No, you started it
Thoughts on The Once and Future Riot by Joe Sacco
In the red corner, as far as I can tell, there’s a specific part of the Hindu population, known as Jats.
In the blue, there is the local Muslim population.
There is also the government, which I think is biased towards Hindus, but there also seems to be something about needing the Muslim vote in the area to secure power, so the government appears to sometimes act against the Hindu Jats.
There are also the police, but they—like the government—appear to be corrupt.
Maybe.
We’re in a part of India called Uttar Pradesh.
Specifically, a place called Muzaffarnagar.
And this all happened, by the way. It’s still happening.
But if I had to sit an exam on how the 2013 Muzaffarnagar riots began after reading The Once and Future Riot, or explain their impact, I would fail.
Fail a) because I’m stupid and was always shit at writing essays. (My friend Tom once misspelled Mr. Pumblechook throughout an essay about Mr. Pumblechook in Great Expectations and still got a higher mark than I did.)
But also b) because I think Joe Sacco, in his typical way, intends you to come away from this graphic novel unsure and unresolved, much like the conclusion of the original riot from which the book takes its title.
John Pilger with pictures
We live in a big and busy world.
It’s easy to forget that.
This is why I like Sacco’s graphic novels.
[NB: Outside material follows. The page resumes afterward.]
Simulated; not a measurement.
{"formula": "Sc5InGa6", "space_group": "Immm", "property": "plasma frequency and Fermi velocity", "method": {"name": "r²SCAN", "program": "The DFT code and BoltzTraP2 26.3.1", "known_error": "In our tests on 28 metals, its plasma frequencies missed the measured ones by 13% in the median and were mostly too high, most of all in the magnets Fe and FeSn, at 1.7 and 2.6 times the measured."}, "notes": ["BoltzTraP2 interpolated the bands from 7921 irreducible k-points. The sums over the Fermi surface are at 300 K, without spin–orbit coupling. The plasma frequency is Drude's, unscreened. All electrons are taken to have one mean free path λ, which isn't calculated. Correlations that make electrons heavier are left out.", "These are the figures of the magnetic order that is given, and can change much with that order."], "caution": "The crystal's structure or ground state is in some doubt; see the notes after the results.", "structure": {"cell": {"a": 4.293, "b": 8.099, "c": 13.037}, "sites": [["Sc", "2a", 0, 0, 0], ["Sc", "4i", 0, 0, 0.3485], ["Sc", "4j", 0.5, 0, 0.1689], ["In", "2d", 0.5, 0, 0.5], ["Ga", "4h", 0, 0.2629, 0.5], ["Ga", "8l", 0, 0.2426, 0.1757]], "relaxed_in": "r²SCAN", "starting_structure": "a calculated one from the Alexandria database"}, "values": {"plasma_frequency_eV": 2.94, "rms_fermi_velocity_1e5_m_per_s": 3.89, "resistivity_times_mean_free_path_1e-16_ohm_m2": 23.7, "lowest_plasma_frequency_eV": 2.34, "highest_plasma_frequency_eV": 3.37, "resistivity_times_mean_free_path_along_best_axis_1e-16_ohm_m2": 16.9, "resistivity_times_mean_free_path_along_worst_axis_1e-16_ohm_m2": 38.5}, "ground_state": {"method": "r²SCAN", "program": "dft", "energy_above_hull_meV_per_atom": 110, "magnetic_order": "antiferromagnetic", "kind_of_order_is_decided_in_this_method": false}, "notes_on_the_results": {"notes": ["The plasma frequency is 3.37 eV along a, 3.03 along b and 2.34 along c, with a root mean square of 2.94. On their own k-mesh, these sums have 0.41 states per eV and atom at the Fermi level.", "The resistivity times λ is 16.9 × 10⁻¹⁶ Ω m² along a, 24.0 along b and 38.5 along c, with a harmonic mean of 23.7.", "The remaining notes are on the crystal's structure and ground state.", "The magnetic order is undecided, since the lowest states are too close to rank with confidence. DFT often gives a metal weak moments that the real one lacks, so this one's may not be real."]}, "run_times": {"this_property": ["r²SCAN single point with band energies, 28 runs (24 atoms, 288 k-points, spin-polarised): from 98 s (bands at 496 k-points) to 6.0 min (bands at 320 k-points) on 16 vCPUs, summing to 1.7 h.", "BoltzTraP2, band interpolation and Boltzmann transport, 5 runs (24 atoms, 26 bands): from 3 s (64 irreducible k-points) to 42 s (2,769 irreducible k-points) on 4 vCPUs (Intel Xeon), summing to 58 s.", "BoltzTraP2, band interpolation and Boltzmann transport (24 atoms, 26 bands, 7,921 irreducible k-points): 3.0 min on 32 vCPUs (AMD EPYC).", "Together these used 29 vCPU-hours."]}}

He reports on stories that aren’t always in the mainstream, or when they are, he investigates from a more nuanced angle.
Then he couples his investigative journalism with his trademark visual style, and something clever happens—it all comes together to create a sense of what’s going on, without being too prescriptive or black and white.
It’s a bit like reading John Pilger if Pilger published his work in the Beano.
Here, the approach works particularly well because there seems to be a certain amount of ambiguity about who is to blame for the animosity between Hindus and Muslims in Uttar Pradesh.
Chances are, it was probably the British that fucked it all up after the war, when we just started drawing arbitrary lines across huge land masses with what seems like an ip-dip-dog-shit approach (but more sinisterly, probably involved oil and/or minerals).
But our post-war failings aside, more recent populism, political power-grabbing, and a general rise in inequality (which I’m guessing has something to do with globalisation) have all led to things kicking off again. Where Hindus and Muslims once lived side by side happily, there is now increasing secularism.
Should the Hindus be blamed?
Should the Muslims?
Should the police?
The government?
That’s the question Sacco is trying to figure out—to some extent—in The Once and Future Riot.
There is, of course, no clear answer.
Where religious lines are concerned, there is questionable behaviour on both sides.
Where the police and politicians are concerned… hmmm.
Like with most police and almost every politician, they are interested in power—and we all know what power has a habit of doing.
Am I any clearer on how or why the Muzaffarnagar riots started after reading this?
Maybe not.
Am I glad to be aware of them and glad that my awareness was raised by another fascinating and brilliantly drawn graphic novel by Joe Sacco?
Yes.
And that’s at least something.
My recommendation: If you’ve never read a graphic novel by Joe Sacco, this is as good a place as any to start. I’d also check out his other work, particularly Paying the Land and Palestine. You’ll come away a little stressed and possibly frightened by how big and bad the world around us really is. But I don’t necessarily think that’s a bad thing.